Exercise directions: Your job is to reproduce all of the data exactly.

Data block:
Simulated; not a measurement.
{"formula": "CdCO3", "space_group": "R-3c", "property": "relaxed structure and ground state", "method": {"name": "RPBE", "program": "dft", "in_general": "The crystal is relaxed with density functional theory in a plane-wave PAW code, using RPBE, a GGA functional, with spin. DFT starts from a learned potential's guess (PET-MAD or PET-OMat) where that lies near the starting structure, and from the starting structure too where the guess goes far. A few collinear magnetic orders are tried wherever a moment survives, and the relaxation keeps the starting symmetry unless such an order lowers it. All this is at 0 K, for perfectly ordered crystals, without zero-point energy, spin–orbit coupling, a Hubbard U or long-range dispersion forces."}, "structure": {"cell": {"a": 5.048, "c": 17.098}, "sites": [["Cd", "6b", 0, 0, 0], ["C", "6a", 0, 0, 0.25], ["O", "18e", 0.2579, 0, 0.25]], "relaxed_in": "RPBE", "starting_structure": "a measured one from the Crystallography Open Database", "before_relaxation": {"space_group": "R-3c", "cell": {"a": 4.92, "c": 16.298}, "sites": [["Cd", "6b", 0, 0, 0], ["C", "6a", 0, 0, 0.25], ["O", "18e", 0.2614, 0, 0.25]]}}, "values": {"volume_Å3_per_atom": 12.58, "density_g_per_cm3": 4.55, "formation_energy_eV_per_atom": -1.238, "band_gap_eV": 2.53, "least_direct_gap_eV": 3.47, "magnetic_order": "none"}, "measured": ["Measured at an unlisted temperature: a = 4.920 Å and c = 16.298 Å (American Mineralogist 46, 1283, 1961; COD 9000100). The relaxed volume is 10.4% larger. In the measured cell, the relaxed fractional coordinates put every atom within 0.02 Å of its measured place."], "notes_on_the_results": {"notes": ["Relaxed CdCO₃: space group R-3c, 10 atoms in the primitive cell, 12.58 Å³ per atom, 4.55 g/cm³", "Neighbours: Cd has 6 O at 2.38 Å [CdO₆ octahedron]. C has 3 O at 1.30 Å. O has 1 C at 1.30 Å and 2 Cd at 2.38 Å.", "Formation energy: −1.238 eV per atom, from hcp Cd (space group P6_3/mmc), graphite (space group P6_3/mmc) and O₂ molecules.", "Magnetism: no moments survive from a start with parallel spins.", "Band gap (RPBE): 2.53 eV, indirect, from the zone-boundary point k = (0, 0.5, 1) to Γ. The least direct gap is 3.47 eV, at a point near k = (0.07, 0, 0.02). Here k is in the reciprocal axes of the conventional cell."]}, "run_times": {"this_calculation": ["RPBE single point, 2 runs (10 atoms): 4 s (320 k-points) and 6 s (108 k-points, spin-polarised) on 4 vCPUs (AMD EPYC).", "RPBE relaxation (10 atoms, 108 k-points, 7 steps): 10 s on 4 vCPUs (AMD EPYC).", "RPBE single point with band energies, 4 runs (10 atoms, 108 k-points): from 2 s (bands at 19 k-points) to 4 s (bands at 65 k-points) on 4 vCPUs (AMD EPYC), summing to 11 s.", "Together these used 2.1 vCPU-minutes."]}}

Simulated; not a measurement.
{"formula": "BaRhAl2", "space_group": "Cmcm", "property": "relaxed structure and formation energy", "method": {"name": "r²SCAN", "program": "dft", "known_error": "On alloys and other crystals with few anions or none in our tests, it missed measured formation enthalpies by 0.05 eV per atom and volumes by 1.5% on average. Its competing phases and elements may have used any of our builds. Put on one zero, their energies agreed within 0.13 meV per atom in nine of ten, but about one magnetic run in fifty ended in another state."}, "notes": ["A learned potential took the relaxation's first steps, and DFT finished it. No distortion of lower symmetry was looked for, except any that an order of spins or orbitals brings, so the crystal may be unstable against one.", "The hull is built from a list of measured and predicted phases of these elements, in the same method. Most of those were relaxed by a learned potential and then loosely by DFT, which in a few left the potential's cell as it was.", "In our tests the cohesive energies of 22 transition metals missed by 0.4 eV per atom on average, and a compound carries its elements' errors in proportion.", "The states at the Fermi level are averaged over about 0.1 eV.", "The formation energy is relative to bcc Ba, fcc Rh and fcc Al.", "Our list of phases has no other structure of this formula, so none was compared."], "values": {"formation_energy_eV_per_atom": -0.653, "energy_above_hull_meV_per_atom": 61, "cohesive_energy_eV_per_atom": 4.32, "band_gap_eV": 0.0, "states_at_fermi_level_per_eV_per_atom": 0.48, "unenhanced_sommerfeld_coefficient_mJ_per_K2_per_mol_of_atoms": 1.14, "density_g_per_cm3": 5.11, "volume_Å3_per_atom": 23.91, "magnetic_order": "none", "dimensions_of_bonding": 3, "is_polar": false, "nearest_neighbours_Å": {"Rh–Al": 2.54, "Ba–Rh": 3.13}, "neighbours": {"Ba": "3 Rh (1 at 3.13 and 2 at 3.66 Å), 10 Al (2 at 3.51, 4 at 3.66 and 4 at 3.84 Å) and 2 Ba at 3.79 Å", "Rh": "6 Al (2 at 2.54 and 4 at 2.55 Å) and 3 Ba (1 at 3.13 and 2 at 3.66 Å)", "Al": "3 Rh (1 at 2.54 and 2 at 2.55 Å), 3 Al (2 at 2.69 and 1 at 2.73 Å) and 5 Ba (1 at 3.51, 2 at 3.66 and 2 at 3.84 Å)"}, "lowest_mixture_of_other_formulas": [{"formula": "RhAl", "space_group": "Pm-3m", "share_of_atoms": 0.5, "formation_energy_eV_per_atom": -1.167, "structure_is_from": "the Materials Project"}, {"formula": "Ba4Al5", "space_group": "P6_3/mmc", "share_of_atoms": 0.45, "formation_energy_eV_per_atom": -0.292, "structure_is_from": "the Materials Project"}, {"formula": "Ba", "share_of_atoms": 0.05}], "energy_above_that_mixture_meV_per_atom": 61}, "structure": {"cell": {"a": 4.28, "b": 12.215, "c": 7.319}, "sites": [["Ba", "4c", 0, 0.0409, 0.25], ["Rh", "4c", 0, 0.7844, 0.25], ["Al", "8f", 0, 0.3052, 0.0635]], "relaxed_in": "r²SCAN", "before_relaxation": {"source": "a calculated one from the Alexandria database", "space_group": "Cmcm", "cell": {"a": 4.302, "b": 12.259, "c": 7.338}, "sites": [["Ba", "4c", 0, 0.0438, 0.25], ["Rh", "4c", 0, 0.7842, 0.25], ["Al", "8f", 0, 0.3076, 0.0629]]}}, "notes_on_the_results": {"notes": ["The relaxed crystal is itself among the listed phases, one built by analogy with a form of BaRhIn₂.", "No lower state came from starting with parallel or opposed spins. The first, coarse run had moments, which died in the relaxation."]}, "run_times": {"relaxation_and_ground_state": ["The learned potential PET-MAD, first guess at the structure, which DFT may not use (8 atoms): 19 s on 4 vCPUs (Intel Xeon).", "r²SCAN single point, 7 runs (8 atoms): from 6 s (192 k-points, light settings) to 19 s (162 k-points, spin-polarised, light settings) on 4 vCPUs, summing to 80 s.", "r²SCAN single point, 4 runs (16 atoms, 96 k-points, spin-polarised, light settings): 6 to 12 s each on 16 vCPUs (AMD EPYC), summing to 34 s.", "r²SCAN relaxation, 3 runs (8 atoms): from 13 s (480 k-points, 4 steps) to 18 s (225 k-points, spin-polarised, 6 steps) on 16 vCPUs (AMD EPYC), summing to 45 s.", "r²SCAN single point with band energies (8 atoms, 240 k-points, bands at 208 k-points): 8 s on 16 vCPUs (AMD EPYC).", "Together these used 30 vCPU-minutes."]}}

Result of this task:
Simulated; not a measurement.
{"formula": "CdCO3", "space_group": "R-3c", "property": "relaxed structure and ground state", "method": {"name": "RPBE", "program": "dft", "in_general": "The crystal is relaxed with density functional theory in a plane-wave PAW code, using RPBE, a GGA functional, with spin. DFT starts from a learned potential's guess (PET-MAD or PET-OMat) where that lies near the starting structure, and from the starting structure too where the guess goes far. A few collinear magnetic orders are tried wherever a moment survives, and the relaxation keeps the starting symmetry unless such an order lowers it. All this is at 0 K, for perfectly ordered crystals, without zero-point energy, spin–orbit coupling, a Hubbard U or long-range dispersion forces."}, "structure": {"cell": {"a": 5.048, "c": 17.098}, "sites": [["Cd", "6b", 0, 0, 0], ["C", "6a", 0, 0, 0.25], ["O", "18e", 0.2579, 0, 0.25]], "relaxed_in": "RPBE", "starting_structure": "a measured one from the Crystallography Open Database", "before_relaxation": {"space_group": "R-3c", "cell": {"a": 4.92, "c": 16.298}, "sites": [["Cd", "6b", 0, 0, 0], ["C", "6a", 0, 0, 0.25], ["O", "18e", 0.2614, 0, 0.25]]}}, "values": {"volume_Å3_per_atom": 12.58, "density_g_per_cm3": 4.55, "formation_energy_eV_per_atom": -1.238, "band_gap_eV": 2.53, "least_direct_gap_eV": 3.47, "magnetic_order": "none"}, "measured": ["Measured at an unlisted temperature: a = 4.920 Å and c = 16.298 Å (American Mineralogist 46, 1283, 1961; COD 9000100). The relaxed volume is 10.4% larger. In the measured cell, the relaxed fractional coordinates put every atom within 0.02 Å of its measured place."], "notes_on_the_results": {"notes": ["Relaxed CdCO₃: space group R-3c, 10 atoms in the primitive cell, 12.58 Å³ per atom, 4.55 g/cm³", "Neighbours: Cd has 6 O at 2.38 Å [CdO₆ octahedron]. C has 3 O at 1.30 Å. O has 1 C at 1.30 Å and 2 Cd at 2.38 Å.", "Formation energy: −1.238 eV per atom, from hcp Cd (space group P6_3/mmc), graphite (space group P6_3/mmc) and O₂ molecules.", "Magnetism: no moments survive from a start with parallel spins.", "Band gap (RPBE): 2.53 eV, indirect, from the zone-boundary point k = (0, 0.5, 1) to Γ. The least direct gap is 3.47 eV, at a point near k = (0.07, 0, 0.02). Here k is in the reciprocal axes of the conventional cell."]}, "run_times": {"this_calculation": ["RPBE single point, 2 runs (10 atoms): 4 s (320 k-points) and 6 s (108 k-points, spin-polarised) on 4 vCPUs (AMD EPYC).", "RPBE relaxation (10 atoms, 108 k-points, 7 steps): 10 s on 4 vCPUs (AMD EPYC).", "RPBE single point with band energies, 4 runs (10 atoms, 108 k-points): from 2 s (bands at 19 k-points) to 4 s (bands at 65 k-points) on 4 vCPUs (AMD EPYC), summing to 11 s.", "Together these used 2.1 vCPU-minutes."]}}

Simulated; not a measurement.
{"formula": "BaRhAl2", "space_group": "Cmcm", "property": "relaxed structure and formation energy", "method": {"name": "r²SCAN", "program": "dft", "known_error": "On alloys and other crystals with few anions or none in our tests, it missed measured formation enthalpies by 0.05 eV per atom and volumes by 1.5% on average. Its competing phases and elements may have used any of our builds. Put on one zero, their energies agreed within 0.13 meV per atom in nine of ten, but about one magnetic run in fifty ended in another state."}, "notes": ["A learned potential took the relaxation's first steps, and DFT finished it. No distortion of lower symmetry was looked for, except any that an order of spins or orbitals brings, so the crystal may be unstable against one.", "The hull is built from a list of measured and predicted phases of these elements, in the same method. Most of those were relaxed by a learned potential and then loosely by DFT, which in a few left the potential's cell as it was.", "In our tests the cohesive energies of 22 transition metals missed by 0.4 eV per atom on average, and a compound carries its elements' errors in proportion.", "The states at the Fermi level are averaged over about 0.1 eV.", "The formation energy is relative to bcc Ba, fcc Rh and fcc Al.", "Our list of phases has no other structure of this formula, so none was compared."], "values": {"formation_energy_eV_per_atom": -0.653, "energy_above_hull_meV_per_atom": 61, "cohesive_energy_eV_per_atom": 4.32, "band_gap_eV": 0.0, "states_at_fermi_level_per_eV_per_atom": 0.48, "unenhanced_sommerfeld_coefficient_mJ_per_K2_per_mol_of_atoms": 1.14, "density_g_per_cm3": 5.11, "volume_Å3_per_atom": 23.91, "magnetic_order": "none", "dimensions_of_bonding": 3, "is_polar": false, "nearest_neighbours_Å": {"Rh–Al": 2.54, "Ba–Rh": 3.13}, "neighbours": {"Ba": "3 Rh (1 at 3.13 and 2 at 3.66 Å), 10 Al (2 at 3.51, 4 at 3.66 and 4 at 3.84 Å) and 2 Ba at 3.79 Å", "Rh": "6 Al (2 at 2.54 and 4 at 2.55 Å) and 3 Ba (1 at 3.13 and 2 at 3.66 Å)", "Al": "3 Rh (1 at 2.54 and 2 at 2.55 Å), 3 Al (2 at 2.69 and 1 at 2.73 Å) and 5 Ba (1 at 3.51, 2 at 3.66 and 2 at 3.84 Å)"}, "lowest_mixture_of_other_formulas": [{"formula": "RhAl", "space_group": "Pm-3m", "share_of_atoms": 0.5, "formation_energy_eV_per_atom": -1.167, "structure_is_from": "the Materials Project"}, {"formula": "Ba4Al5", "space_group": "P6_3/mmc", "share_of_atoms": 0.45, "formation_energy_eV_per_atom": -0.292, "structure_is_from": "the Materials Project"}, {"formula": "Ba", "share_of_atoms": 0.05}], "energy_above_that_mixture_meV_per_atom": 61}, "structure": {"cell": {"a": 4.28, "b": 12.215, "c": 7.319}, "sites": [["Ba", "4c", 0, 0.0409, 0.25], ["Rh", "4c", 0, 0.7844, 0.25], ["Al", "8f", 0, 0.3052, 0.0635]], "relaxed_in": "r²SCAN", "before_relaxation": {"source": "a calculated one from the Alexandria database", "space_group": "Cmcm", "cell": {"a": 4.302, "b": 12.259, "c": 7.338}, "sites": [["Ba", "4c", 0, 0.0438, 0.25], ["Rh", "4c", 0, 0.7842, 0.25], ["Al", "8f", 0, 0.3076, 0.0629]]}}, "notes_on_the_results": {"notes": ["The relaxed crystal is itself among the listed phases, one built by analogy with a form of BaRhIn₂.", "No lower state came from starting with parallel or opposed spins. The first, coarse run had moments, which died in the relaxation."]}, "run_times": {"relaxation_and_ground_state": ["The learned potential PET-MAD, first guess at the structure, which DFT may not use (8 atoms): 19 s on 4 vCPUs (Intel Xeon).", "r²SCAN single point, 7 runs (8 atoms): from 6 s (192 k-points, light settings) to 19 s (162 k-points, spin-polarised, light settings) on 4 vCPUs, summing to 80 s.", "r²SCAN single point, 4 runs (16 atoms, 96 k-points, spin-polarised, light settings): 6 to 12 s each on 16 vCPUs (AMD EPYC), summing to 34 s.", "r²SCAN relaxation, 3 runs (8 atoms): from 13 s (480 k-points, 4 steps) to 18 s (225 k-points, spin-polarised, 6 steps) on 16 vCPUs (AMD EPYC), summing to 45 s.", "r²SCAN single point with band energies (8 atoms, 240 k-points, bands at 208 k-points): 8 s on 16 vCPUs (AMD EPYC).", "Together these used 30 vCPU-minutes."]}}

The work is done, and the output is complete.